I am unschooling my children. Unschooling is defined by people in different ways. Some may look at this blog and gasp at how I can use that word to describe our educational philosophy. It is true though. I define unschooling as natural child-led learning. This is found from the first moment your baby opens her eyes. I believe unschooling should be part of every educational experience.
We are eclectic homeschoolers and unschooling is only part of our educational philosophy. It has great merits and it is what I use until the child nears age 5. Around the age of 5 I add some structure to my children’s learning. This doesn’t prevent unschooling because unschooling is not something that is done for a few hours each day. It is a lifestyle. It is about providing the child with access to educational materials and toys. It is about entering in discussions and conversations to stimulate learning. It is feeding a child’s interest. It is about demonstrating curiosity. It is a lifestyle of learning.
Because we have parent-directed instruction, it does not negate unschooling. Unschooling is a lifestyle that still exists outside formal schooling. In fact, formal schooling can incite new interests that are pursued after formal schooling is finished.
At age 6 and 8, it was not uncommon for my boys to finish their structured work for the day and go right into chasing after their own educational interests. One son might go off and blog or play a computer phonics game and another might go off and read a book or surf astronomy sites online. These are things I encourage.
Here is a picture of my daughter at 26 months. At that age she was structure-free. One day she wanted to draw in her chair. As I put her in her chair I asked her if she wanted to play with the letters that I was putting away because she had asked about them earlier that morning.
She had fun looking at all the letters and wanted me to name many for her. This was followed by a drawing session or should I say a scribbling session where she asked me to draw some things like ice cream and color a fish.
Fast forward to today and my little girl is now 10. Her days are filled with a mixture of structured learning and unschooling. She will spend hours drawing, acting out stories, or writing her stories down.
Now that my boys are teenagers, they spend more time in structured learning. That still doesn’t prohibit a lifestyle of learning. While their educational interests are built-in to their structured school day, they will often want to further pursue those interests in-depth on weekends or at times during the day when they aren’t involved in any structured learning.

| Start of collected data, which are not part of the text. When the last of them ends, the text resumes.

According to ML-RPBE, the (100) Pt₅O₂ surface (No. 15) has a RPBE ΔE_ads(*N) of 0.65 eV. According to an ML model of the study of adsorption in HSE06 (starting from r2SCAN's structures), the (100) Bi₂Sr₂O₅ surface (No. 62) has a ΔE_ads(OH) at the HSE06 level of 1.64 eV. According to ML-RPBE, the (001) Fe₄V₂LaTe₉S surface (No. 12) has a RPBE ΔE_ads(*O) of 0.45 eV. According to an ML model of the study of adsorption in HSE06+D4 (starting from r2SCAN's structures), the (112̄0) HfYAs₂ surface (No. 166) has an adsorption energy of hydrogen from HSE06 with the D4 dispersion correction of -0.49 eV. According to ML-RPBE, the (100) Ru₂Ir₂La₆CaO₆ surface (No. 5) has a RPBE ΔE_ads(*H) of -0.47 eV. At the ML model of the study of adsorption in HSE06 (starting from r2SCAN's structures) level, the (211) surface of La4IrCu3 (I4/mcm) shows a HSE06 ΔE_ads(F) of -2.85 eV. According to an ML model of the study of adsorption in HSE06+D4 (starting from r2SCAN's structures), the (210) RhSmAs surface (No. 62) has an adsorption energy of hydrogen from HSE06 with the D4 dispersion correction of -0.71 eV. According to an ML model of the study of adsorption in HSE06+D4 (starting from r2SCAN's structures), the (11-21) surface of ScNi2 (P6222) has an adsorption energy of hydrogen from HSE06 with the D4 dispersion correction of -1.09 eV. According to an ML model of the study of adsorption in HSE06+D4 (starting from r2SCAN's structures), the (131) In₅Pt surface (No. 65) has an adsorption energy of hydrogen from HSE06 with the D4 dispersion correction of 0.05 eV. At the ML-RPBE level, the (10-10) surface of VFe21In6N7 (R-3) shows a RPBE ΔE_ads(*H) of -0.40 eV. According to ML-RPBE, the (112) surface of CaBePt5Sb (P4/mmm) has a RPBE ΔE_ads(*H) of -0.53 eV. According to an ML model of the study of adsorption in HSE06+D4 (starting from r2SCAN's structures), the (011̄2) MnNa₂TeO₆ surface (No. 146) has an OH adsorption energy (HSE06+D4) of 1.17 eV.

At the ML-r²SCAN+rVV10 shifted to the HSE06 gap level, C4O16Cl4CuN6 (C2/c) shows an optical absorption edge at 1 μm⁻¹ (direct transitions only) of 3.14 eV.
According to ML-DFT (r2SCAN), trigonal SnB$_5$O$_7$F$_3$ (#165) has an elastic constant C$_{33}$ of 31 GPa.
At the ML-r²SCANh level, tetragonal NbHg$_2$SbO$_7$ (#99) shows a ρ of 8.47 g/cc.
According to ML-DFT (r2SCAN), orthorhombic bismuth zinc gallium sulfide (BiZnGaS$_4$) (#68) has a speed of sound (longitudinal) of 3.99 km/s.
According to ML-hybrid DFT (HSE06), a (20$\bar{1}$)-oriented monoclinic Sr$_2$MgCr$_2$CuP$_4$O$_{16}$ surface (#6) (from the bulk band edges) has an electron affinity (EA) of 3.53 eV.
At the ML-r²SCAN+U level, orthorhombic strontium scandium oxide (SrSc$_2$O$_4$) (#63) shows a net magnetic moment μ of 0.000 μB/atom.
At the ML-DFT (r2SCAN) level, TiTa11WSi3C14 (Pmmn) shows an electronic density of states at the Fermi level N(E$_F$) of 0.236 per eV per atom.
At the ML-DFT (r2SCAN) level, tetragonal plutonium magnesium hydride (PuMg$_2$H$_7$) (#92) shows a cell volume per atom of 9.63 Å³ per atom.
According to ML-DFT (r2SCAN), a neutral O vacancy in trigonal La$_2$Ni$_7$Se$_7$N$_{12}$O$_{12}$ (#156) has a change in net spin moment caused by a single vacancy of 0.003 μB.
According to ML-DFT (r2SCAN), hexagonal lithium magnesium osmium hydride (LiMg$_2$OsH$_7$) (#194) has an elastic constant C$_{11}$ of 122 GPa.
At the ML-r²SCAN+rVV10 and r²SCAN level, tetragonal Sr$_6$Cd$_9$Si$_2$Te$_2$Se$_{15}$ (#139) shows a maximum polar-mode LO frequency ω$_{LO}$ of 393 cm⁻¹.
At the ML-r²SCAN + spin-orbit coupling level, Cu<sub>2</sub>CeSr<sub>2</sub>S<sub>5</sub> (No. 12) shows a spin-splitting parameter α of the valence band of 0.0000 eV Å.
# Predictions of a model fitted to DFT for real and hypothetical materials

- GaLi₃K₂S₄ (space group Ibam): ML-r2SCAN meta-GGA mean electron mass 0.52 electron masses
- amorphous Si71Al24Y5 oxynitride with 26% N: ML-r2SCAN+rVV10 (remark: a learned potential made the glass) Young's modulus 123 GPa
- BiInSeO₂ (space group P6₃cm): ML-r2SCAN+rVV10 (remark: without LO-TO splitting) top optical phonon 517 cm⁻¹
- Mg2SeS (space group Pna21): ML-r2SCAN meta-GGA mean lattice thermal conductivity with one isotope of each element at 300 K by the Boltzmann equation in r2SCAN 12.0 W/(m K)
- non-crystalline (In₂O₃)₀.₆(Bi₂O₃)₀.₄: ML-r2SCAN+rVV10 (remark: a learned potential made the glass) density 7.56 g/cm³
- Ac3Sr2Ni3In (space group Amm2), (001) surface: ML-RPBE adsorption energy of H by RPBE -0.52 eV
- tetragonal Pd₄S(110)/cubic LiCl(100): ML-r2SCAN+rVV10 (remark: this method failed a lab check) work of separation 0.71 J/m²
- AgPd (space group R-3m): ML-r2SCAN meta-GGA predicted band gap 0.00 eV
- PrKSiSe₄ (space group P2₁): ML-r2SCAN and r2SCAN+rVV10 static permittivity 9.9
- Y₃Ge₅ contact on Ga₂AsSb(001): ML-r2SCAN meta-GGA interface energy -0.05 J/m²
- Ti₃GeO₈ (space group Immm), neutral O vacancy (VO), O-rich limit: ML-r2SCAN meta-GGA defect formation energy 4.45 eV
- TiSb₂ contact on ZnO(0001̄): ML-r2SCAN meta-GGA interface energy -1.84 J/m²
# ML estimates for materials that may not exist (not simulated directly)

We ran ML-r2SCAN meta-GGA on Ni₂₄Mn₃Sr₂GeP₉ [Cm, No. 8] and found that its heat of formation is -0.53 eV/atom.
We ran ML-r2SCAN with HSE06 band edges on ScGe on InGaAs2(001) (remark: this method failed a lab check) and found that its n-type Schottky barrier is -0.28 eV.
When Zr16TlPbO8Al6 [Amm2] is calculated with ML-DFT (PBEsol), the predicted bandgap energy is 0.00 eV.
We ran ML-r2SCAN+rVV10 on a (100)-oriented surface of Ag₂SrGeSe₄ [I-42m, No. 121] and found that its ionization potential is 5.27 eV.
When PtPd₁₄V [P31m, No. 157] is calculated with ML-r2SCAN, quasi-harmonic to first order, the direction-averaged linear expansion coefficient αL(300 K) computed with the r2SCAN functional is 11.7 ppm/K.
We ran ML-r2SCAN meta-GGA on the (001) surface of Ti5FeIr6 [Immm] and found that its WF is 4.46 eV.
We ran ML-r2SCAN+rVV10 on cubic SrF₂(111)/hexagonal MoSe₂(0001) (remark: this method failed a lab check) and found that its work of separation is 0.26 J/m2.
We ran ML-HSE06 hybrid DFT on a (010)-oriented surface of V₂Zn₂O₇ [C2/m, No. 12] (from the bulk band edges) and found that its ionization potential is 8.18 eV.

Values estimated by a neural network.

| crystal | space group | functional | result |
|---|---|---|---|
| intermetallic Nd2Co3Ga9 | Cmcm | ML-r²SCAN | Im ε_inter at ħω = 5 eV 11.3 |
| intermetallic Ho2AuIn3 | P3m1 | ML-r²SCAN | abs. cross section per particle volume (small sphere in water, 700–1350 nm) 2.79 μm²/μm³ |
| intermetallic CaPt6Sc | P4/mmm | ML-r²SCAN | Im ε_inter at ħω = 0.75 eV 32.3 |
| intermetallic Nb6MnAl | Pm-3 | ML-r²SCAN | spin polarization at the Fermi level -1 % |
| B4 Bi3 Nd1 O12 | R32 | ML-r²SCAN+U and HSE06 | maximum thickness-shear electromechanical coupling coefficient k² 14.9 % |
| C9H4ClBiP2O8 | P-1 | ML-HSE06 | estimated E_g (direct) 4.28 eV |
| intermetallic CoZrZnIn | Pmmm | ML-r²SCAN | resistivity × MFP along the best axis 29.1 ×10⁻¹⁶ Ω m² |
| intermetallic Ti4Ni3Pd | R-3m | ML-r²SCAN | optical dielectric constant (real part, 633 nm) 2.8 |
Q: What does ML-r2SCAN+rVV10 give for melt-quenched amorphous Ag<sub>7</sub>Se<sub>93</sub> (at.%) (remark: a learned potential made the glass)?
A: The E is 15.5 GPa.

Q: What does ML-r2SCAN meta-GGA give for CaB3P3O13 (space group P63cm) (remark: without LO-TO splitting)?
A: The highest optical phonon frequency at Γ is 1378 cm⁻¹.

Unschooling is beneficial. It is important. I do think it helps foster a love for learning that can last a life time. I believe learning should be fun although there will always be some things that won’t be enjoyable. Structured schooling has introduced new interests and enabled my children to learn how to work through something difficult. Unschooling provides a lifestyle of learning that drives my children’s interests and creates a sense of curiosity about the world. I believe combining structured schooling with unschooling provides my children the best of both worlds.